Given text ->
Geospatial Data Science: Points Pattern Analysis

Author:Murphy  |  View: 27484  |  Time: 2025-03-23 12:35:23
Photo by Bernard Hermant on Unsplash

Introduction

Geospatial Data Science is a sub-area of the Data area that deals with the analysis of data points taking in consideration where in space that event has happened.

Let's say we own a chain of retail stores that sells smartphones. Our chain has a few distribution centers and we are about to open a couple of new stores. Where can we do that?

Such insight could come from a Geospatial analysis that would show us where the sales are concentrated, if there are clusters where the sales are higher or lower and other insights.

The point pattern analysis enters in this game when we want to make sure we are looking at a geographically clustered dataset. Just like much of our work as Data Scientists, points pattern is about creating a hypothesis and removing much of the uncertainty to confirm it or not using statistics applied to data. In this case, it is not different. There are a couple of stats tests to be done, what will be shown in this post.

By the way, we have been studying Geospatial Data Science lately here in my blog. If you don't know much about the subject, here are two good reads before you dive into this post.

Analyzing Geospatial Data with Python

Analyzing Geospatial Data with Python (Part 2 – Hypothesis Test)

Coding

Packages

Let's start with the packages to be used in this exercise. If any of them are not installed in your environment, don't forget to use pip install or conda install (for Anaconda users) followed by the package name.

import pandas as pd
import numpy as np
import geopandas as gpd
import seaborn as sns
import matplotlib.pyplot as plt
import contextily

# Spatial Stats
from pointpats import distance_statistics, QStatistic, random, PointPattern

Dataset

The dataset to be used is, once again, the listings from AirBnb for the city of Asheville, in North Carolina, USA. The data can be retrieved from an independent project in the website http://insideairbnb.com/, where anyone can go and download the datasets for analysis. The data is open under the Creative Commons Attribution 4.0 International License.

I have downloaded the file listings.csv.gz.

To load the data to a Python session, here's the code. The first snippet is a simple read_csv() from Pandas, where we pre-determined which columns we would like to pull from the raw data. Then, we used gpd.GeoDataFrame to convert the dataset to the Geopandas object type, specifying the columns to use as X and Y axes, plus the geo coordinate system (crs — use 4326 which is the same as the GPS systems, one of the most common reference systems).

# Import the file to this exercise
# Open listings file
listings = pd.read_csv('/content/listings.csv',
                       usecols=['id', 'property_type', 'neighbourhood_cleansed',
                                'bedrooms', 'beds', 'bathrooms_text', 'price',
                                'latitude','longitude'])

# Convert the file to GeoPandas
points_gpd = gpd.GeoDataFrame(listings,
                              geometry= gpd.points_from_xy(
                                  x=listings.longitude,
                                  y=listings.latitude),
                              crs= "EPSG:4326")

Exercise instructions -> According to the article on point pattern analysis, which city do the AirBnb listings in its dataset cover? Please give the city and the state.

Stored data ->
Relaxed structures: InAlO3

In InAlO3, one Al atom in 8 was replaced by Mg, Ge or Sn. All runs used one cell of 40 atoms, in which the atoms and the lattice relaxed.

InAlO3 (R3c), relaxed in r2SCAN+rVV10:
{"group": "R3c", "cell": {"a": 5.132, "c": 13.267}, "sites": [["Al", "6a", 0, 0, 0.1491], ["In", "6a", 0, 0, 0.3706], ["O", "18b", 0.0104, 0.4009, 0.4101]]}

Mg substituting for Al in InAlO3 (R3c), 1 in 8, relaxed in r2SCAN:
{"group": "R3", "cell": {"a": 10.318, "c": 13.501}, "sites": [["Al", "3a", 0, 0, 0.6491], ["Al", "9b", 0.0005, 0.5006, 0.1496], ["Al", "9b", 0.0013, 0.5019, 0.6491], ["In", "3a", 0, 0, 0.3632], ["In", "3a", 0, 0, 0.8685], ["In", "9b", 0.001, 0.5008, 0.3684], ["In", "9b", 0.0014, 0.5, 0.8671], ["Mg", "3a", 0, 0, 0.1463], ["O", "9b", 0.0307, 0.3597, 0.08], ["O", "9b", 0.032, 0.6725, 0.5755], ["O", "9b", 0.0325, 0.172, 0.5788], ["O", "9b", 0.0368, 0.8527, 0.0731], ["O", "9b", 0.14, 0.6693, 0.0781], ["O", "9b", 0.1408, 0.4671, 0.5782], ["O", "9b", 0.1611, 0.1327, 0.7445], ["O", "9b", 0.1687, 0.0291, 0.2484]]}

Mg substituting for Al in InAlO3 (R3c), 1 in 8, relaxed in PBEsol:
{"group": "R3", "cell": {"a": 10.329, "c": 13.509}, "sites": [["Al", "3a", 0, 0, 0.6493], ["Al", "9b", 0.0006, 0.5006, 0.1497], ["Al", "9b", 0.001, 0.5016, 0.6494], ["In", "3a", 0, 0, 0.3635], ["In", "3a", 0, 0, 0.8688], ["In", "9b", 0.0009, 0.5009, 0.3688], ["In", "9b", 0.0014, 0.5, 0.8675], ["Mg", "3a", 0, 0, 0.1463], ["O", "9b", 0.0308, 0.3595, 0.0798], ["O", "9b", 0.032, 0.6725, 0.5753], ["O", "9b", 0.0327, 0.1722, 0.5786], ["O", "9b", 0.0367, 0.8525, 0.0732], ["O", "9b", 0.1402, 0.6695, 0.0778], ["O", "9b", 0.1409, 0.467, 0.5781], ["O", "9b", 0.1609, 0.1326, 0.7443], ["O", "9b", 0.1683, 0.0288, 0.2482]]}

Mg substituting for Al in InAlO3 (R3c), 1 in 8, relaxed in r2SCAN+rVV10:
{"group": "R3", "cell": {"a": 10.3, "c": 13.433}, "sites": [["Al", "3a", 0, 0, 0.6492], ["Al", "9b", 0.0005, 0.5005, 0.1496], ["Al", "9b", 0.0012, 0.5017, 0.6492], ["In", "3a", 0, 0, 0.3638], ["In", "3a", 0, 0, 0.8693], ["In", "9b", 0.0009, 0.5007, 0.3693], ["In", "9b", 0.0014, 0.5001, 0.8679], ["Mg", "3a", 0, 0, 0.1464], ["O", "9b", 0.0312, 0.3601, 0.0796], ["O", "9b", 0.0324, 0.6724, 0.5753], ["O", "9b", 0.0328, 0.172, 0.5785], ["O", "9b", 0.0369, 0.8532, 0.0731], ["O", "9b", 0.1397, 0.6693, 0.0777], ["O", "9b", 0.1404, 0.4668, 0.578], ["O", "9b", 0.1612, 0.1324, 0.7442], ["O", "9b", 0.1686, 0.0294, 0.248]]}

Ge substituting for Al in InAlO3 (R3c), 1 in 8, relaxed in r2SCAN:
{"group": "R3", "cell": {"a": 10.342, "c": 13.326}, "sites": [["Al", "3a", 0, 0, 0.6488], ["Al", "9b", 0.1664, 0.3343, 0.9816], ["Al", "9b", 0.1668, 0.3347, 0.4814], ["Ge", "3a", 0, 0, 0.1511], ["In", "3a", 0, 0, 0.378], ["In", "3a", 0, 0, 0.8699], ["In", "9b", 0.003, 0.5005, 0.3695], ["In", "9b", 0.1675, 0.8292, 0.2052], ["O", "9b", 0.0306, 0.8615, 0.0791], ["O", "9b", 0.0357, 0.6706, 0.577], ["O", "9b", 0.0359, 0.3625, 0.0762], ["O", "9b", 0.0369, 0.1715, 0.5751], ["O", "9b", 0.1357, 0.6727, 0.0761], ["O", "9b", 0.1365, 0.4656, 0.5767], ["O", "9b", 0.1579, 0.0241, 0.2443], ["O", "9b", 0.1618, 0.1305, 0.742]]}

Ge substituting for Al in InAlO3 (R3c), 1 in 8, relaxed in r2SCAN+rVV10:
{"group": "R3", "cell": {"a": 10.324, "c": 13.255}, "sites": [["Al", "3a", 0, 0, 0.6487], ["Al", "9b", 0.1664, 0.3342, 0.9817], ["Al", "9b", 0.1669, 0.3347, 0.4814], ["Ge", "3a", 0, 0, 0.1512], ["In", "3a", 0, 0, 0.3791], ["In", "3a", 0, 0, 0.8707], ["In", "9b", 0.003, 0.5006, 0.3704], ["In", "9b", 0.1675, 0.8292, 0.2062], ["O", "9b", 0.0309, 0.8618, 0.0787], ["O", "9b", 0.036, 0.6705, 0.5766], ["O", "9b", 0.0362, 0.3628, 0.0759], ["O", "9b", 0.0372, 0.1715, 0.5747], ["O", "9b", 0.1353, 0.6726, 0.0758], ["O", "9b", 0.1362, 0.4653, 0.5763], ["O", "9b", 0.1579, 0.0244, 0.244], ["O", "9b", 0.1619, 0.1302, 0.7416]]}

Ge substituting for Al in InAlO3 (R3c), 1 in 8, relaxed in HSE06:
{"group": "R3", "cell": {"a": 10.32, "c": 13.35}, "sites": [["Al", "3a", 0, 0, 0.6489], ["Al", "9b", 0.1664, 0.3344, 0.9815], ["Al", "9b", 0.1669, 0.3347, 0.4815], ["Ge", "3a", 0, 0, 0.1512], ["In", "3a", 0, 0, 0.377], ["In", "3a", 0, 0, 0.869], ["In", "9b", 0.0027, 0.5005, 0.3686], ["In", "9b", 0.1675, 0.8293, 0.2042], ["O", "9b", 0.0299, 0.8611, 0.0794], ["O", "9b", 0.035, 0.6709, 0.5774], ["O", "9b", 0.0351, 0.3618, 0.0763], ["O", "9b", 0.0361, 0.1718, 0.5755], ["O", "9b", 0.1364, 0.673, 0.0765], ["O", "9b", 0.1375, 0.4665, 0.5769], ["O", "9b", 0.1577, 0.0236, 0.2441], ["O", "9b", 0.1615, 0.1314, 0.7425]]}

Sn substituting for Al in InAlO3 (R3c), 1 in 8, relaxed in r2SCAN:
{"group": "R3", "cell": {"a": 10.409, "c": 13.49}, "sites": [["Al", "3a", 0, 0, 0.6493], ["Al", "9b", 0.0003, 0.5003, 0.6484], ["Al", "9b", 0.1674, 0.3354, 0.481], ["In", "3a", 0, 0, 0.3784], ["In", "3a", 0, 0, 0.8682], ["In", "9b", 0.0066, 0.502, 0.3667], ["In", "9b", 0.17, 0.827, 0.2036], ["O", "9b", 0.0326, 0.8498, 0.0749], ["O", "9b", 0.0334, 0.6701, 0.5753], ["O", "9b", 0.0335, 0.3597, 0.0794], ["O", "9b", 0.0378, 0.1709, 0.5759], ["O", "9b", 0.1375, 0.6703, 0.0768], ["O", "9b", 0.1393, 0.4665, 0.5783], ["O", "9b", 0.1616, 0.1295, 0.742], ["O", "9b", 0.1638, 0.0216, 0.2492], ["Sn", "3a", 0, 0, 0.1494]]}

Sn substituting for Al in InAlO3 (R3c), 1 in 8, relaxed in r2SCAN+rVV10:
{"group": "R3", "cell": {"a": 10.39, "c": 13.419}, "sites": [["Al", "3a", 0, 0, 0.6492], ["Al", "9b", 0.0002, 0.5001, 0.6485], ["Al", "9b", 0.1674, 0.3354, 0.481], ["In", "3a", 0, 0, 0.3795], ["In", "3a", 0, 0, 0.8688], ["In", "9b", 0.0067, 0.5021, 0.3675], ["In", "9b", 0.1699, 0.8268, 0.2046], ["O", "9b", 0.0327, 0.85, 0.0748], ["O", "9b", 0.0338, 0.6699, 0.5749], ["O", "9b", 0.0338, 0.3598, 0.0792], ["O", "9b", 0.0383, 0.1709, 0.5755], ["O", "9b", 0.1371, 0.6703, 0.0764], ["O", "9b", 0.139, 0.4662, 0.578], ["O", "9b", 0.1617, 0.129, 0.7416], ["O", "9b", 0.1638, 0.0216, 0.2491], ["Sn", "3a", 0, 0, 0.1495]]}

Sn substituting for Al in InAlO3 (R3c), 1 in 8, relaxed in HSE06:
{"group": "R3", "cell": {"a": 10.386, "c": 13.509}, "sites": [["Al", "3a", 0, 0, 0.6496], ["Al", "9b", 0.0003, 0.5003, 0.6484], ["Al", "9b", 0.1675, 0.3355, 0.4811], ["In", "3a", 0, 0, 0.3773], ["In", "3a", 0, 0, 0.8676], ["In", "9b", 0.0065, 0.5019, 0.3659], ["In", "9b", 0.1702, 0.8272, 0.2028], ["O", "9b", 0.032, 0.8494, 0.075], ["O", "9b", 0.0325, 0.6703, 0.5757], ["O", "9b", 0.0328, 0.3591, 0.0795], ["O", "9b", 0.037, 0.171, 0.5765], ["O", "9b", 0.1385, 0.6705, 0.0772], ["O", "9b", 0.1399, 0.4671, 0.5784], ["O", "9b", 0.1613, 0.1303, 0.7425], ["O", "9b", 0.1635, 0.021, 0.2491], ["Sn", "3a", 0, 0, 0.1493]]}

Answer -> Asheville, North Carolina